With the bounding box methods in place we can introduce the IoU operator which computes a relative degree of overlap between two different boxes. The calculation comes from basic set theory and just divides the area of the intersection by the total area enclosed in the union of both boxes (hence the name).

//lib.rs 
pub fn iou(box1: &BBox, box2: &BBox) -> f32 {
    let intersection = BBox::new(
        box1.x1.max(box2.x1),
        box1.y1.max(box2.y1),
        box1.x2.min(box2.x2),
        box1.y2.min(box2.y2),
    );
    if intersection.x2 <= intersection.x1 || intersection.y1 >= intersection.y2 {
        return 0.0;
    }
    let union_area: f32 = box1.area() + box2.area() - intersection.area();
    intersection.area() / union_area
}

This could be made more efficient by not creating the intermediate box representing the intersection, but for now its fine.

NMS

Okay!

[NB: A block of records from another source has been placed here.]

- La2Pd4AgSb3 (space group P-4m2): ML-r²SCAN interband contribution to ε2 at 1 eV 23.4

Surrogate-model predictions for real and hypothetical materials

Compound, Symmetry, Functional, Widest phonon gap [cm-1]
NiYSi3, #65, ML-r²SCAN, 27
CrTl3Se4, #217, ML-r2SCAN+rVV10, 172
ZrZnSe3, #164, ML-r²SCAN, 0
ZnCaMgSb2, #15, ML-r2SCAN+rVV10, 8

Now that we have the data generator and IoU operator written we’re ready to implement the actual NMS algorithm. The pseudocode for the algo looks something like this:

Spoiler: the main trick here is to first order the boxes by their confidence scores before doing the filtering. This way you don’t have to keep a running variable tracking the max seen so far.

//lib.rs 
pub fn nms(boxes: &mut Vec<BBox>, scores: &Vec<f32>, iou_threshold: f32) -> Vec<BBox> {
    assert_eq!(boxes.len(), scores.len());

    //sort boxes and scores in descending order
    let mut indices = (0..scores.len()).collect::<Vec<usize>>();
    indices.sort_by(|&a, &b| (&scores[a]).partial_cmp(&scores[b]).unwrap());

    let mut sorted_boxes = Vec::new();
    indices.iter().for_each(|&i| sorted_boxes.push(boxes[i]));

    let mut nms_boxes: Vec<BBox> = Vec::new();
    while sorted_boxes.len() > 0 {
        if let Some(some_box) = sorted_boxes.pop() {
            nms_boxes.push(some_box);
            // remove all other boxes with iou above iou_threshold
            sorted_boxes = sorted_boxes
                .into_iter()
                .filter(|x| iou(&x, &some_box) < iou_threshold)
                .collect();
        } else {
            break;
        }
    }
    nms_boxes
}

Results

Let’s actually run the code and time it with the main.rs as shown below:

//main.rs 
pub mod nms;
use nms::*;

fn main() {
    let _ = utils::generate_boxes_and_scores(10000, "./");
    let mut boxes_and_scores = utils::read_boxes_and_scores("./").unwrap();

    let now = std::time::Instant::now();
    let nms_res = nms(&mut boxes_and_scores.0, &boxes_and_scores.1, 0.5);
    let elapsed = now.elapsed();

    println!(
        "filtered down to {} boxes in {} milliseconds",
        nms_res.len(),
        elapsed.as_millis() 
    );
}

>filtered down to 130 boxes in 14.49977 milliseconds

We can compare the performance of our code to PyTorch’s native nms implementation as a quick sanity check.

# main.py
import json 
import time
import torch 
from torchvision.ops import nms 

with open("scores.txt",'r') as f:
  scores = json.loads(f.read())

with open("boxes.txt",'r') as f:
  boxes = json.loads(f.read())

# our boxes were saved as objects from the rust code above ...
boxes = list(map(lambda box: [box['x1'], box['y1'], box['x2'], box['y2']]))

# time it 
start = time.perf_counter()
nms_res = nms(torch.tensor(boxes), torch.tensor(scores), iou_threshold = 0.5)
stop = time.perf_counter()

print(f"filtered down to {len(nms_res)} in {1e3*(stop-start)} milliseconds")

>filtered down to 130 boxes in 15.97233 milliseconds

For thorough benchmarking we should measure multiple times and average, but for a quick check its reassuring to see that the implementation in Rust is on the same magnitude in terms of compute time and that we get the same answer.